Kyrie hoping for early-to-mid-30s retirement

NBA

ATLANTA — When the Boston Celtics face the Atlanta Hawks at State Farm Arena Friday night, they’ll become the latest team to see Hawks forward Vince Carter still serving as an effective role player despite him rapidly approaching his 42nd birthday.

According to Celtics guard Kyrie Irving, though, his career won’t be lasting anywhere near that long.

“No, no,” Irving said with a smile before the Celtics held morning shootaround ahead of the game. “Once I’m done with this, hopefully in my early to mid-30s, I’m done with this.”

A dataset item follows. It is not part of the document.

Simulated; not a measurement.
{"formula": "Y3InS6", "space_group": "Pnnm", "property": "orbital make-up of the electronic states", "method": {"name": "r²SCAN, with Löwdin's projections of the states", "program": "our DFT code", "known_error": "In our tests on 61 crystals, our DFT code and VASP agreed within 0.05 eV on a centre and 1 point on a share nine times in ten, but another choice of orbitals often changes a share by 10 to 60% of itself, and typically moves a centre by 0.1 eV, or by 0.3 for an early metal's d and 0.7 for a metal's p."}, "notes": ["Our DFT code projects the states on free atoms' orbitals, made orthogonal by Löwdin's method, and our own script averages over energy, so counts and shares are approximate.", "A shell's centre is the mean energy of the middle 80% of its filled states, over all its element's atoms, and its marks are the means around their 10% and 90% points. Its count includes its share of the bonds, so a formally empty shell has one too.", "Energies are from the valence-band top, and states are counted down to −17 eV. A shell may have gaps between its marks, so its centre is a mean and needn't be a level. Weight in a distant band can pull a mark far out, and the centre too.", "The shares of the highest filled and the lowest empty state are means over any states that are degenerate with them. Those within 0.3 eV can differ, since a flatter band nearby can outweigh that state.", "The rest of the states lies in shells that aren't named, such as most elements' outer s, or in no orbital, as between the atoms. Most metals' empty p shells aren't projected on, so their neighbours' counts and shares take in part of that weight.", "The d shell of Y is wide enough to take in part of the neighbours' states, so its weight in the filled states can be too high.", "These states are calculated without spin–orbit coupling, which would split In 5p.", "The remaining notes are on the crystal's structure and ground state.", "The gap in r²SCAN is typically 20 to 30% too narrow, by our tests."], "values": {"filled_shells": {"Y 4d": {"electrons_per_atom": 1.7, "centre_eV": null, "lower_mark_eV": null, "upper_mark_eV": -1.1}, "In 5s": {"electrons_per_atom": 0.9, "centre_eV": -6.26, "lower_mark_eV": -12.8, "upper_mark_eV": -2.8}, "In 5p": {"electrons_per_atom": 1.6, "centre_eV": null, "lower_mark_eV": null, "upper_mark_eV": -1.6}, "S 3p": {"electrons_per_atom": 4.7, "centre_eV": -2.29, "lower_mark_eV": -4.2, "upper_mark_eV": -0.7}}, "shares_within_0.3_eV_of_the_valence_band_top_percent": {"S 3p": 91, "Y 4d": 4, "In 5p": 1, "the rest": 3}, "shares_within_0.3_eV_of_the_conduction_band_bottom_percent": {"Y 4d": 81, "S 3p": 10, "In 5s": 1, "the rest": 7}, "shares_of_the_highest_filled_state_percent": {"S 3p": 94, "Y 4d": 3, "the rest": 3}, "shares_of_the_lowest_empty_state_percent": {"Y 4d": 83, "S 3p": 8, "In 5s": 1, "the rest": 8}}, "structure": {"cell": {"a": 13.511, "b": 16.473, "c": 3.847}, "sites": [["Y", "4g", 0.2486, 0.1073, 0], ["Y", "4g", 0.3105, 0.8543, 0], ["Y", "4g", 0.4611, 0.2757, 0], ["In", "2a", 0, 0, 0], ["In", "2c", 0, 0.5, 0], ["S", "4g", 0.1116, 0.8824, 0], ["S", "4g", 0.1126, 0.2539, 0], ["S", "4g", 0.1821, 0.7129, 0], ["S", "4g", 0.1919, 0.4796, 0], ["S", "4g", 0.404, 0.5862, 0], ["S", "4g", 0.4805, 0.1047, 0]], "relaxed_in": "r²SCAN", "starting_structure": "a calculated one from the Materials Project"}, "ground_state": {"method": "r²SCAN", "program": "our DFT code", "energy_above_hull_meV_per_atom": 12, "magnetic_order": "none"}, "notes_on_the_results": {"notes": ["Part of Y 4d lies far down, among the s bands, which pull its lower mark down to −11.8 eV, and can pull its centre too, which comes out at −3.55 eV, so neither is given as a value.", "Part of In 5p lies far down, among the s bands, which pull its lower mark down to −12.5 eV, and can pull its centre too, which comes out at −6.33 eV, so neither is given as a value.", "The remaining notes are on the crystal's structure and ground state.", "The crystal's relaxation began in space group P2_12_12 with 40 atoms in the primitive cell, and ended within 0.03 Å of the higher symmetry of space group Pnnm."]}, "run_times": {"this_property": ["Our DFT code, r²SCAN single point with density of states (40 atoms, 63 k-points, 240-point k-mesh for the density of states): 5.2 min on 16 vCPUs (AMD EPYC)."]}}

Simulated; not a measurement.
{"formula": "La3RhO6", "space_group": "R-3", "property": "surface energy and band edges", "of": {"face": "(2 1 -3 4)", "termination": "La3RhO6, with La3RhO6 at 2.05 Å beneath it as cut"}, "method": {"name": "r²SCAN on a slab, with HSE06 for the band edges that are marked so", "program": "dft", "known_error": "In our tests on ten faces, ionisation energies were on average 0.4 eV off in HSE06 and 0.8 in r²SCAN, and up to 1.1 and 1.7 too low (MgO), and seven faces' affinities 0.3 and 0.4 eV off on average, and up to 0.9 and 1.2; the surface energy is untested."}, "notes": ["The band edges are the crystal's own, and leave out the face's states in the gap.", "The cut breaks 14.5 La–O (2.37 to 2.95 Å) and 2.6 Rh–O (2.09 to 2.13 Å) bonds per nm², for the two new faces together.", "The slab is bare and stoichiometric. A learned potential (PET-OMat) chose its cut and starting positions, from which r²SCAN relaxed it, with its middle held. A reconstruction may have been missed.", "The remaining notes are on the crystal's structure and ground state.", "In our tests on compounds of Rh, Ir, Pd, Pt or Au with oxygen or a halogen, the gap in r²SCAN was typically 30 to 50% narrower than HSE06's, which may itself be too wide."], "values": {"surface_energy_J_per_m2": 1.04, "ionisation_energy_eV": 3.26, "electron_affinity_eV": 1.54, "ionisation_energy_hse06_eV": 4.19, "electron_affinity_hse06_eV": 0.92, "gap_at_face_eV": 0.28, "filled_surface_states_above_valence_top_eV": 0.34, "empty_surface_states_below_conduction_bottom_eV": 1.1, "tensile_surface_stress_averaged_over_directions_N_per_m": 0.4, "outer_atoms_move_out_from_slab_middle_A": {"O": {"least": -0.34, "greatest": 0.18}, "La": {"least": -0.15, "greatest": 0.02}, "Rh": {"least": -0.32, "greatest": -0.13}}}, "structure": {"cell": {"a": 10.173, "c": 10.376}, "sites": [["La", "18f", 0.0477, 0.2686, 0.1805], ["Rh", "3a", 0, 0, 0], ["Rh", "3b", 0, 0, 0.5], ["O", "18f", 0.0308, 0.194, 0.904], ["O", "18f", 0.0394, 0.1989, 0.3992]], "relaxed_in": "r²SCAN", "starting_structure": "a calculated one from the Alexandria database", "slab": {"atoms": 160, "thickness_A": 16.4, "surface_cell": {"a": 6.82, "b": 22.28, "gamma": 86.0}}}, "ground_state": {"method": "r²SCAN", "program": "dft", "energy_above_hull_meV_per_atom": 61, "magnetic_order": "none"}, "run_times": {"this_property": ["The learned potential PET-OMat, first guess at the structure, which DFT may not use (20 atoms): 9 s on 4 vCPUs (AMD EPYC).", "The learned potential PET-OMat, screening and relaxations of candidate slabs, 4 runs (at most 128 atoms): from 2.2 min (1 face) to 6.0 min (15 faces) on 16 vCPUs, summing to 13 min.", "r²SCAN relaxation in a fixed cell, 8 runs (cell with vacuum): from 78 s (100 atoms, 3 k-points, 9 steps) to 15 min (160 atoms, 12 k-points, 6 steps) on 16 vCPUs, summing to 39 min.", "r²SCAN single point, 12 runs: from 10 s (40 atoms, 24 k-points) to 5.7 min (160 atoms, 24 k-points, cell with vacuum) on 16 vCPUs, summing to 30 min.", "r²SCAN single point (20 atoms, 108 k-points): 69 s on 4 vCPUs (Intel Xeon).", "r²SCAN single point (20 atoms, 768 k-points): 5 s on one H100 GPU.", "r²SCAN single point (40 atoms, 320 k-points): 85 s on 16 vCPUs (AMD EPYC).", "r²SCAN single point with band energies, 3 runs (cell with vacuum): from 5.3 min (180 atoms, 6 k-points, bands at 14 k-points) to 9.0 min (120 atoms, 32 k-points, bands at 17 k-points) on 16 vCPUs, summing to 21 min.", "r²SCAN single point with band energies, 2 runs (20 atoms, bands at 1 k-point): 8 s (3×3×3 k-mesh) and 12 s (54 k-points) on 4 vCPUs (AMD EPYC).", "HSE06 single point with band energies (20 atoms, 54 k-points, bands at 2 k-points): 25 s on 16 vCPUs (AMD EPYC).", "HSE06 single point, 3 runs (cell with vacuum): from 6.1 min (80 atoms, 6 k-points) to 13 min (120 atoms, 4 k-points) on 16 vCPUs (AMD EPYC), summing to 25 min.", "Together these used 35 vCPU-hours and 5 s of an H100.", "These runs were for 4 cuts of its faces together."]}}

Carter surpassed the 25,000-point barrier in Wednesday’s loss to the Toronto Raptors. Irving, 26, passed the 10,000-point barrier last Friday, also against Toronto, back in Boston. But he said his rationale behind wanting to be done with his career far sooner than Carter is not because of a lack of desire to play basketball for that long, but because of all that comes with life as an NBA star away from the court.

“I love basketball itself,” Irving said. “But everything that comes with it? It doesn’t really matter to me, in terms of my life. I enjoy the game, I enjoy being with my teammates, playing every single day.

“Being an NBA player, this is a dream I’ve had since I was a kid. I think everything else that comes with it doesn’t hold the same stature it once did.

“But I enjoy it, though, I love this game.”

He added that he would like people looking in at him and other players from the outside to appreciate the amount of work and effort they put into perfecting their craft, and some of the stress that creates.

“I would say, I don’t want to go into major detail, but I would just say I wish there was sometimes more empathy in terms of what we’ve committed ourselves to doing every single day. Putting our bodies on the line, understanding kind of the mental strain you put on just trying to be great every single day, and just literally putting the ball in the hoop better than you did yesterday. It comes at a price, but it’s what we all signed up [for], and it’s a sacrifice I’m willing to take for as long as possible in order to win as many championships and be as successful as I can.

“I just think the material gain in it just doesn’t really matter to me anymore as much as it once did. The little things are just what make the game special. Coming every single day and playing with these guys, and still try to figure out what that challenge is to be better as a basketball player rather than like, ‘What’s my popularity like’ or ‘What branding could be done here?’ or something like that. That all comes, but I think the love of the game should always outshine everything else that comes with the NBA lifestyle.”

Irving also addressed saying “F— Thanksgiving” at the end of his interview session with reporters in Boston following Wednesday’s loss to the Knicks that dropped the Celtics to 9-9 this season.

Irving, whose mother was a member of the Standing Rock Sioux Tribe, was inducted into the tribe in a traditional Lakota naming ceremony back in August along with his sister, and given the name “Little Mountain.” He said his comment came from that history, but that he both doesn’t have any issue with others celebrating the holiday, and that it wasn’t the right way, or forum, for him to express that view in the manner he did.

“I think the realization of just the message that you want to send,” Irving said. “Obviously I don’t hold anybody in contempt or anything against them if they celebrate Thanksgiving or anything like that. [I] obviously allowed the frustrations after the game to fester into something that shouldn’t be said in a professional setting, no matter what my beliefs are in terms of Thanksgiving and where I come from.

“I don’t necessarily live in that hub as much anymore, in terms of what I say and the amount of attention it gets through social media and everywhere where it’s kind of popular. But I think the responsibility I have to make sure that the kids, as well as other adults and parents understand certain shouldn’t be said in that environment no matter what your beliefs are, and obviously I think knowing the backstory about where I come from, as well as where my family comes from, it’s warranted to say something like that, but as well as it shouldn’t be said like that, especially if kids are listening.

“So I wanted to issue an apology to that, just saying that, especially to a woman like that after the game … I don’t ever want to be in that position again.”